ICOs have no protection system, never did. IEOs don't as-well.

Doesn't matter what initials you use, when you raise money with a coin it's an ICO. Exchange or not, protection or not. Money backed or not.

No, it's a token sale.
Going by your argument, any issuance of equity is an IPO.

Not all equity issuance takes the form of an IPO, which has a designated framework. Similarly, not all token sales have to follow the framework of an ICO.

ICO and IPO are the name of the first (or initial) issuance of tokens/shares. The first token sale is an ICO. The first public shares issuance is an IPO.

@hatu ico are not giving that much return so we have to think about new ways to gain profit.

As the article states, ICOs just don't work, but that does not mean tokens have not been successful.

That's why the DYCO is the clear evolution: company will buyback your tokens if you want, till token sale-funded product goes live. Downside protection, while having maximum upside exposure.

Dear @hatu, this post is very interesting for me because it is exactly what i would like to do with my new born token but it is really difficult for me make people from steemit understand about this kind of tokens...

the ico time has passed

hi @hatu you have presented detailed thing about DYCO nicely. ICO is the totally wastage i have never invested yet in ICOs.

I actually don't really know why I don't engage in ICOs investments most times due to the great risks involved and the prevalence of scammers dealing with crypto projects.
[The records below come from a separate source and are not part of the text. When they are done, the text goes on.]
crystal; functional; remark; n-type Schottky barrier [eV]
1L-arsenene in contact with Ni(111); ML-r2SCAN+rVV10 with HSE06 band edges; this method failed a lab check; 0.86
1L-α-In2Se3 (tetrahedral In down) in contact with Al(110); ML-r2SCAN+rVV10 with HSE06 band edges; this method failed a lab check; 0.15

ML-r²SCAN predicts that Mg$_{7}$Si$_{16}$AgPt$_{8}$Rh$_{8}$ (P4/nmm) has a L* value of 75.8.
ML-r²SCAN gives SrY$_{2}$Ag$_{3}$ (P4/mmm) a L* value of 69.8.
ML-r²SCAN gives Al15V6Mo18Pd7 (P-42m) a L* value of 80.6.
ML-r²SCAN predicts that Cu$_{4}$Au$_{5}$Mg (P4/mmm) has a L* value of 86.3.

| Compound | Space group | Case | Functional | Remark | Result |
|---|---|---|---|---|---|
| glassy La₂₅.₁Si₇.₅Hf₄.₉O₆₂.₅ | - | - | ML-r2SCAN meta-GGA | a learned potential made the glass | DC dielectric constant 20.6 |
| Au₃Ta on an amorphous ZrO₂ substrate, with 4.5 O/nm² at the interface | - | - | ML-r2SCAN meta-GGA | a learned potential made the glass; this method failed a lab check | effective gate work function φm,eff 4.82 eV |
| Ga6 Nb7 | R-3m | - | ML-r2SCAN meta-GGA | - | ωp 2.70 eV |
| Y2Bi4O8Te | P4/mmm | (001) surface | ML-r2SCAN+rVV10 | - | ionisation energy 5.19 eV |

There are times I do hear lots of complaints from the investors about how they got scammed in some particular crypto projects through ICOs investments.

I really love the idea behind DYCO even though I'm just hearing about this for the first time and I really think it's really the best to engage in unlike ICOs investments.

A token sale that succeeds, or else the token buyers get their money back.

It's really rare to see people backing up their project with DYCO unless they are very sure about the outcome. I'm also concerned about how some crypto project owners will be able to manage their losses if every investors get their investment back.

Thanks for sharing this great post with love from @hardaeborla and I hope you have a great day ahead 💕❤️💕❤️💕❤️💕❤️💕

ICOs are history. Now IEOs are going down in history.